For nearly four years, Day dedicated his time to riding on more than 70 bus routes—there are 178 statewide—that pass through the city and extend into the Greater Boston area, including Somerville and Cambridge. After spending hours sitting on the blue seats that line the insides of the T’s individual buses, staring out the windows at the bypassing landscapes, Day compiled his thoughts on paper, and turned them into a series of poems for his new book, “Afforded Permanence.”
“I started to think about the different aspects of the city I was interested in writing about, and as I started to think about those things I would identify on specific routes what would go with those themes. A lot of [the poems] are about neighborhood change, even from a very local level,” Day said of his approach to which routes he selected, and the subject matter he wanted to capture in his vividly descriptive works. “Sometimes I picked routes based on just how curious I was about that route, and said, ‘let’s see where this goes.’”
Setting aside the T’s aging infrastructure and financial woes, Day used the buses as a way to connect to the communities and people they service, rather than making the vehicles a central character in his writing.
The idea to put together the series of poems stemmed from a trip he took in 2010 on the 77 bus that runs along Massachusetts Avenue. After staring out at a record shop as his bus traveled its route, Day found it curious that such a shop still existed. After jotting down some thoughts about the experience, Day, who holds a day job as a partnership director with two healthcare organizations, ran his writing by his wife.

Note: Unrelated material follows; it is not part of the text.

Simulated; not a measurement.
{"formula": "TiAl3", "space_group": "I4/mmm", "property": "relaxed structure and ground state", "method": {"name": "BEEF-vdW", "program": "VASP 6.6.1", "in_general": "The crystal is relaxed with density functional theory in VASP, a plane-wave PAW code, using BEEF-vdW, a nonlocal van der Waals functional that was trained on molecules, solids and surfaces, with spin. DFT starts from a learned potential's guess (PET-MAD or PET-OMat) where that lies near the starting structure, and from the starting structure too where the guess goes far. A few collinear magnetic orders are tried wherever a moment survives, and the relaxation keeps the starting symmetry unless such an order lowers it. All this is at 0 K, for perfectly ordered crystals, without zero-point energy, spin–orbit coupling or a Hubbard U. VASP gives the energies, forces and stresses, and our own optimiser moves the atoms and the cell, with the stress corrected for the finite cutoff."}, "structure": {"cell": {"a": 3.839, "c": 8.599}, "sites": [["Ti", "2a", 0, 0, 0], ["Al", "2b", 0, 0, 0.5], ["Al", "4d", 0, 0.5, 0.25]], "relaxed_in": "BEEF-vdW", "starting_structure": "a calculated one from the Materials Project", "before_relaxation": {"space_group": "I4/mmm", "cell": {"a": 3.822, "c": 8.561}, "sites": [["Ti", "2a", 0, 0, 0], ["Al", "2b", 0, 0, 0.5], ["Al", "4d", 0, 0.5, 0.25]]}}, "values": {"volume_Å3_per_atom": 15.84, "density_g_per_cm3": 3.37, "formation_energy_eV_per_atom": -0.406, "band_gap_eV": 0.0, "magnetic_order": "none"}, "notes_on_the_results": {"notes": ["Relaxed TiAl₃: space group I4/mmm, 4 atoms in the primitive cell, 15.84 Å³ per atom, 3.37 g/cm³", "Neighbours: Ti has 12 Al (4 at 2.71 and 8 at 2.88 Å) [cuboctahedron]. Al1 has 4 Ti at 2.71 Å and 8 Al at 2.88 Å [cuboctahedron]. Al2 has 8 Al (4 at 2.71 and 4 at 2.88 Å) and 4 Ti at 2.88 Å [cuboctahedron]. The shortest Ti–Ti distance is 3.84 Å.", "Formation energy: −0.406 eV per atom, from hcp Ti (space group P6_3/mmc) and fcc Al (space group Fm-3m).", "Magnetism: no moments survive from a start with parallel spins.", "Band gap (BEEF-vdW): none, so it is a metal. The density of states at the Fermi level, averaged over about 0.1 eV, is 0.44 per eV per atom."]}, "run_times": {"this_calculation": ["VASP, BEEF-vdW single point (4 atoms, 75 k-points, spin-polarised, light settings): 88 s on 16 vCPUs (AMD EPYC).", "The learned potential PET-OMat, finite-difference Hessian to precondition DFT's relaxation, 2 runs (4 atoms): 8 to 11 s each on 4 vCPUs.", "VASP, BEEF-vdW relaxation, 2 runs (4 atoms, 3 steps): 54 s (288 k-points) and 2.1 min (2,025 k-points) on 16 vCPUs (AMD EPYC).", "VASP, BEEF-vdW single point with band energies (4 atoms, 800 k-points, bands at 153 k-points): 46 s on 16 vCPUs (AMD EPYC).", "Together these used 86 vCPU-minutes."]}}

“On the back of the book I was carrying, I wrote a poem called ‘The Last Record Store.’ My wife—she is my first editor of everything I write—she read the poem, she liked it, but was also like, ‘you know, you could do this for a lot of different routes,’ and that’s where the idea came from,” said Day.

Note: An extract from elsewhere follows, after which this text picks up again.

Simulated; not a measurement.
{"formula": "Y2S2BrCl", "space_group": "Pmm2", "property": "effective masses", "method": {"name": "r²SCAN+rVV10 without spin–orbit coupling or phonons, as the bare bands' conductivity masses, averaged over each edge's carriers at 300 K", "program": "The DFT code and BoltzTraP2 26.3.1", "known_error": "In our tests against HSE06 with spin–orbit coupling, r²SCAN's mean masses were 8% off for the electrons of 12 semiconductors and 13% off for the holes of nine, which were mostly too light."}, "notes": ["The layers lie in the ab plane.", "A carrier's mass is the harmonic mean over directions.", "The distance to the next band is the least at one k-point, among the states within 0.1 eV of the edge.", "Values are capped at 50 mₑ. A heavier mass is only rough, and the interpolation's noise can make it far too light.", "The remaining notes are on the crystal's structure and ground state.", "The gap in r²SCAN+rVV10 is typically 20 to 30% too narrow, by our tests."], "caution": "The crystal's structure or ground state is in some doubt; see the notes after the results.", "values": {"electron_mass_mₑ": 0.96, "electron_masses_by_direction_mₑ": {"along a": 0.65, "along c": 0.99, "along b": 1.8}, "electron_mass_within_layers_mₑ": 0.95, "electron_density_of_states_mass_mₑ": 1.3, "effective_density_of_conduction_states_at_300_K_per_cm3": 3.8e+19, "conduction_bottom_at": "Γ", "distance_to_the_next_conduction_band_eV": 0.05, "hole_mass_mₑ": 0.62, "hole_masses_by_direction_mₑ": {"along b": 0.25, "along a": 1.1, "along c": "over 50"}, "hole_mass_within_layers_mₑ": 0.41, "hole_density_of_states_mass_mₑ": 1.9, "effective_density_of_valence_states_at_300_K_per_cm3": 6.4e+19, "valence_top_at": "Γ", "distance_to_the_next_valence_band_eV": 0.02}, "structure": {"cell": {"a": 4.03, "b": 5.354, "c": 7.711}, "sites": [["Y", "1a", 0, 0, 0], ["Y", "1d", 0.5, 0.5, 0.2982], ["S", "1b", 0, 0.5, 0.0585], ["S", "1c", 0.5, 0, 0.243], ["Br", "1b", 0, 0.5, 0.5518], ["Cl", "1c", 0.5, 0, 0.7746]], "relaxed_in": "r²SCAN+rVV10", "starting_structure": "a calculated one from the Open Quantum Materials Database"}, "ground_state": {"method": "r²SCAN+rVV10", "program": "dft", "energy_above_hull_meV_per_atom": 7, "magnetic_order": "none"}, "notes_on_the_results": {"notes": ["Holes, whose edge lies at Γ: 0.25 mₑ along b, 1.15 along a and 300 along c, with a harmonic mean of 0.62. Within the layers the mass runs from 0.25 mₑ along b to 1.15 along a, with a harmonic mean of 0.41. Their density-of-states mass, with all bands and valleys, is 1.88 mₑ. At the edge's own wavevector, the next band lies 0.08 eV lower. Among the states within 0.1 eV of the edge, that vertical distance falls to about 0.02 eV.", "The remaining notes are on the crystal's structure and ground state.", "The crystal's relaxation moved far from the starting structure."]}, "run_times": {"this_property": ["r²SCAN+rVV10 single point with band energies (6 atoms, 48 k-points, bands at 69 k-points): 9 s on 4 vCPUs (Intel Xeon).", "r²SCAN+rVV10 single point with band energies, 5 runs (6 atoms, 48 k-points): from 10 s (bands at 281 k-points) to 14 s (bands at 320 k-points) on 16 vCPUs (Intel Xeon), summing to 58 s.", "BoltzTraP2, band interpolation and Boltzmann transport (6 atoms, 5 bands, 825 irreducible k-points): 24 s on 4 vCPUs (Intel Xeon).", "Together these used 18 vCPU-minutes."]}}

From there the journey began, and took Day into cities and towns he rarely visits, and back to neighborhoods, specifically West Roxbury, where he grew up.

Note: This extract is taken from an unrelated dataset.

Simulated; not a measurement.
{"formula": "Fr2AgCl7", "space_group": "I4/mmm", "property": "Bader charges", "method": {"name": "r²SCAN+rVV10, with Bader's analysis of the density", "program": "our DFT code", "known_error": "In our tests on over 100 crystals, our DFT code's and VASP's mean charges of an element differed by 0.01 e in the median, and by about 0.3 e at most, in perchlorates, where our DFT code's match a calculation with all the electrons."}, "notes": ["Sites are numbered by element in the order of the structure's list, and are given only where an element's atoms differ by 0.05 e or more.", "A Bader charge is not an oxidation state: in a salt it's usually smaller, and in an alloy it also counts how the atoms share the space.", "Our own script averages the atoms' charges, and gives any maximum of the density on a bond between two like atoms of a non-metal or metalloid to those atoms.", "The values leave out spin–orbit coupling.", "The remaining notes are on the crystal's structure and ground state.", "Nearly all the compounds of Fr from which the hull is built are copies of like elements' compounds, so a missing competing phase is likelier than usual.", "DFT overbinds the Cl₃⁻ ion. In our test of the free ion, Cl⁻ and Cl₂ bind by 1.07 eV in CCSD(T), but by 1.50 in r²SCAN and 1.29 in HSE06. So a crystal that holds it can seem more stable than it is, by about that difference for each ion. In our tests on three salts of Br₃⁻ and I₃⁻, which are measured from the solid halogens, r²SCAN and HSE06 differed by under 0.1 eV, against 0.6 to 0.7 for those of F₃⁻.", "r²SCAN+rVV10 puts Cu's and Ag's filled d levels too high, so such a compound's gap is typically 1 to 2 eV too narrow, and can close."], "structure": {"cell": {"a": 7.634, "c": 10.447}, "sites": [["Fr", "4d", 0, 0.5, 0.25], ["Ag", "2a", 0, 0, 0], ["Cl", "2b", 0, 0, 0.5], ["Cl", "4e", 0, 0, 0.2809], ["Cl", "8h", 0.2155, 0.2155, 0]], "relaxed_in": "r²SCAN+rVV10", "starting_structure": "a guess, made by putting other elements into another crystal's structure, with its cell estimated from like compounds, by learned potentials and a fit to DFT's volumes"}, "values": {"mean_charges_e": {"Fr": 0.9, "Ag": 0.9, "Cl": -0.39}, "charges_of_unlike_sites_e": {"Cl1": 0.05, "Cl2": -0.42, "Cl3": -0.48}, "mean_basin_volumes_Å3": {"Fr": 42.9, "Ag": 15.3, "Cl": 29.0}}, "ground_state": {"method": "r²SCAN+rVV10", "program": "our DFT code", "energy_above_hull_meV_per_atom": 6, "magnetic_order": "none"}, "notes_on_the_results": {"notes": ["The remaining notes are on the crystal's structure and ground state.", "The crystal's relaxation began in space group C2/m with 10 atoms in the primitive cell, and ended within 0.03 Å of the higher symmetry of space group I4/mmm."]}, "run_times": {"this_property": ["Our DFT code, r²SCAN+rVV10 single point with Bader charges (10 atoms, 5×5×5 k-mesh): 13 s on 16 vCPUs (Intel Xeon)."]}}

An Uphams Corner resident, Day also used the project to explore the space immediately around him, and digest the diversity in his own backyard. He rode the 41 and 45 through Dorchester and along Blue Hill Avenue, he hopped a vehicle, the 439, from Lynn to Nahant—he’d never been there before—and he sought out the 89, which runs from Sullivan Square up Broadway in Somerville, because he wanted to check out the changes in Winter Hill.
He sat silently, taking in the scenery as he rode the 28 through parts of Mattapan, which led to the creation of his favorite poem in the book of 40.
“It just came fairly quickly and easily,” he said. “It’s the poem in which I did the best job of translating the themes I was pursuing about change and the nature of change into art rather than sociology, and crammed it into poem.”
Day’s book is now available for pre-sale, capping off his years-long experience of absorbing the city’s offerings from a vantage point most daily commuters might typically ignore. He plans on doing several speaking engagements and readings during the winter months, when his poetry officially hits store shelves in December.
Here’s a snippet from Day’s experience riding the number 1 bus from Harvard Square to Dudley Station, called “Voyagers to the West”:
…When winter settles in, storm follows storm,
snow piles up. City and transit authorities fight
over whose job it is to keep the stops clear,
so the bus stops in the street. Two young mothers
push strollers through the slush, traffic
stuck, snarled for blocks. Riders press against
each other, smell of fried food and wet wool.